**Using the information**
A: List the names of all the static variables that the Java code about destinations and tags declares between the end of the Destination class and the start of the find method.
B: Using the Java code about destinations and tags, give short answers to the following, marked the same way.
(i) Which variable does the toString method of the Destination class return?
(ii) On which character does the init method split "line" to get "tokens"?
(iii) Which method does the calculate method call inside its loop?

**Passage provided**

My code is as follows:-
static class Destination {
String dest;
List<String> tags;
public Destination(String dest, List<String> tags) {
this.dest = dest;
this.tags = tags;
}
#Override
public String toString() {
return dest;
}
}
static List<Destination> allDest = new ArrayList<Destination>();
static int min;
static Set<String> keysTracker = new HashSet<String>();
static Set<String> tagsTracker = new HashSet<String>();
static Map<String, List<String>> keysAndTags = new HashMap<String, List<String>>();
static void find(List<String> commonKey, List<String> commonTags, int index) {
if (index >= allDest.size())
return;
if (commonTags.size() < min)
return;
if (tagsTracker.contains(commonTags.toString()) || keysTracker.contains(commonKey.toString())) {
return;
}
String dest = allDest.get(index).dest;
commonKey.add(dest);
for (int i = index + 1; i < allDest.size(); ++i) {
List<String> tempKeys = new ArrayList<String>(commonKey);
List<String> tags = allDest.get(i).tags;
List<String> tempTags = new ArrayList<String>(commonTags);
tempTags.retainAll(tags);
find(tempKeys, tempTags, i);
if (tempTags.size() >= min) {
if (!tagsTracker.contains(tempTags.toString())
&& !keysTracker.contains(tempKeys.toString())) {
tagsTracker.add(tempTags.toString());
keysTracker.add(tempKeys.toString());
StringBuilder sb = new StringBuilder();
for (int j = 0; j < tempKeys.size(); ++j) {
sb.append(tempKeys.get(j));
if (j + 1 < tempKeys.size())
sb.append(",");
}
keysAndTags.put(sb.toString(), tempTags);
}
}
}
}
public static void main(String[] args) {
init();
sort();
calculate();
answer();
}
static void init() {
Scanner s = new Scanner(System.in);
min = s.nextInt();
s.nextLine();
String line;
while (s.hasNextLine()) {
line = s.nextLine();
if (line.isEmpty())
break;
String[] tokens = line.split(":");
String dest = tokens[0];
tokens = tokens[1].split(",");
List<String> tags = new ArrayList<String>();
for (int j = 0; j < tokens.length; ++j)
tags.add(tokens[j]);
Collections.sort(tags);
Destination d = new Destination(dest, tags);
allDest.add(d);
}
s.close();
}
static void sort() {
Collections.sort(allDest, new Comparator<Destination>() {
#Override
public int compare(Destination d1, Destination d2) {
return d1.dest.compareTo(d2.dest);
}
});
}
static void calculate() {
for (int i = 0; i < allDest.size() - 1; ++i) {
find(new ArrayList<String>(), new ArrayList<String>(allDest.get(i).tags), i);
}
}
static void answer() {
List<Map.Entry<String, List<String>>> mapInListForm = sortAnswer();
for (Map.Entry<String, List<String>> entry : mapInListForm) {
System.out.print(entry.getKey() + ":");
for (int i = 0; i < entry.getValue().size(); ++i) {
System.out.print(entry.getValue().get(i));
if (i + 1 < entry.getValue().size())

**Given records**
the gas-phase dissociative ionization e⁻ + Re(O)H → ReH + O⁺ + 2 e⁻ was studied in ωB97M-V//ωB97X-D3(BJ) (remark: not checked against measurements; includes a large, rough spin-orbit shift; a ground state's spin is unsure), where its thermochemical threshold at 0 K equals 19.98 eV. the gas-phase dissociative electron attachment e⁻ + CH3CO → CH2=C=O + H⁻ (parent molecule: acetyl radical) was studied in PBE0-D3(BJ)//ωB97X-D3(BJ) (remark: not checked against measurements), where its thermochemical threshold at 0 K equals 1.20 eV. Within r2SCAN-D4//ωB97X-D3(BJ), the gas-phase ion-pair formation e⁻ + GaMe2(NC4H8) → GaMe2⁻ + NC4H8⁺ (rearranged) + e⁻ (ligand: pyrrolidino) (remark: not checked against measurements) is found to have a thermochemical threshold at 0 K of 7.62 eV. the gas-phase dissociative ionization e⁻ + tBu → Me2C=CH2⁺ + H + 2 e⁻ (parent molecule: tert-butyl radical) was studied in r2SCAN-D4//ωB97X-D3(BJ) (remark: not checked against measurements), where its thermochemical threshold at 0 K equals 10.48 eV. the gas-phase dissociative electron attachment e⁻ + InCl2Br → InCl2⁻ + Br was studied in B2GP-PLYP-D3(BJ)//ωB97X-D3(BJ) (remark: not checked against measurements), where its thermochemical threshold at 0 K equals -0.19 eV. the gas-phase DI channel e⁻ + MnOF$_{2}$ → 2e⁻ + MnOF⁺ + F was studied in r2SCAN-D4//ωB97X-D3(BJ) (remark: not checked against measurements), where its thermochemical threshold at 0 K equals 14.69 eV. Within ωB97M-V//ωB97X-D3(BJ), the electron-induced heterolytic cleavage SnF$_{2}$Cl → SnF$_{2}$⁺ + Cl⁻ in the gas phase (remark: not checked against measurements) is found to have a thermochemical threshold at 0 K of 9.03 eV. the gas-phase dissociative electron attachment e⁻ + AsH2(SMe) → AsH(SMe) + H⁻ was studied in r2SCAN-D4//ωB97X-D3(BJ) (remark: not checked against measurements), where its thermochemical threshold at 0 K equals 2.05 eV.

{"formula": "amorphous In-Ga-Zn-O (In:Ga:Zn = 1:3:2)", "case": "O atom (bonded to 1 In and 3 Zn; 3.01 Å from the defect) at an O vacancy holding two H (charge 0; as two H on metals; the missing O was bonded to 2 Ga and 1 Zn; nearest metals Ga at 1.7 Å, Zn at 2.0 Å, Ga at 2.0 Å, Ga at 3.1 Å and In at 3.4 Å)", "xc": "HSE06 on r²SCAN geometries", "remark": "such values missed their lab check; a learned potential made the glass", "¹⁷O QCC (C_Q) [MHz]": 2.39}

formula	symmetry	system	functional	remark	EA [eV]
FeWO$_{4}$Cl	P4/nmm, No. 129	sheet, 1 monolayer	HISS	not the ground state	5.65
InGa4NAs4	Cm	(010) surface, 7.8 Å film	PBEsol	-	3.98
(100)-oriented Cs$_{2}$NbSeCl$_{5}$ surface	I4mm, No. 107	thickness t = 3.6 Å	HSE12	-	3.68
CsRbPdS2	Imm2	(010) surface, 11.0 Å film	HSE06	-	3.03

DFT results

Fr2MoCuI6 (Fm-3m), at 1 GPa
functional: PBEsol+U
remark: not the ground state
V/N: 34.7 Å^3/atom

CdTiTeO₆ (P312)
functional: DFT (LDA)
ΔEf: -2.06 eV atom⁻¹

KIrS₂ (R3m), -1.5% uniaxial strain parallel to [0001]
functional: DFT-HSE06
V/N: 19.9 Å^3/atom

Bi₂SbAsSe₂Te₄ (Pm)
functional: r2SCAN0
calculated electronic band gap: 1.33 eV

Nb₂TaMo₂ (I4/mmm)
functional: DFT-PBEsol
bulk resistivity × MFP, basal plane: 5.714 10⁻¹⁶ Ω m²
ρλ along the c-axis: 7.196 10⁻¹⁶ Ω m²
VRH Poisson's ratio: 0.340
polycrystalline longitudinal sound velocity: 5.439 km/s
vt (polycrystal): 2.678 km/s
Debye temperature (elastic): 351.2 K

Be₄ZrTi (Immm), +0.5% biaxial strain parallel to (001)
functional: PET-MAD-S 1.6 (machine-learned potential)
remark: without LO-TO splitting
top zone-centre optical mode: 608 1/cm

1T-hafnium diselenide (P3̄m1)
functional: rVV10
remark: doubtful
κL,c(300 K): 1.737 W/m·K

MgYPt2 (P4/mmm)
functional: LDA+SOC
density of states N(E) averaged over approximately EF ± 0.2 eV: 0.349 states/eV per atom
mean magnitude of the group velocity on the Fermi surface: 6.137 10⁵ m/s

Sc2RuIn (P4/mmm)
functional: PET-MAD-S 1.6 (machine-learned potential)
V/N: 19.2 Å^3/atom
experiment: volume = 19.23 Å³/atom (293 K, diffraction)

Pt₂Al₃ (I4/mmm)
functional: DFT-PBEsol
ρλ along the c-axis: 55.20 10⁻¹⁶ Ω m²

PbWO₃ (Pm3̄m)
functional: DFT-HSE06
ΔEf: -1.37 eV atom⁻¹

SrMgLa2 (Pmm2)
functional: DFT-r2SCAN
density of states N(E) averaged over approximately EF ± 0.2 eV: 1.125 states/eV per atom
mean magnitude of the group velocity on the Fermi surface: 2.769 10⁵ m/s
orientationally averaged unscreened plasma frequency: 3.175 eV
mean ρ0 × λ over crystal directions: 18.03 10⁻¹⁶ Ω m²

**Task responses**
A:
- allDest
- min
- keysTracker
- tagsTracker
- keysAndTags

B:
(i) dest
(ii) The colon (":")
(iii) find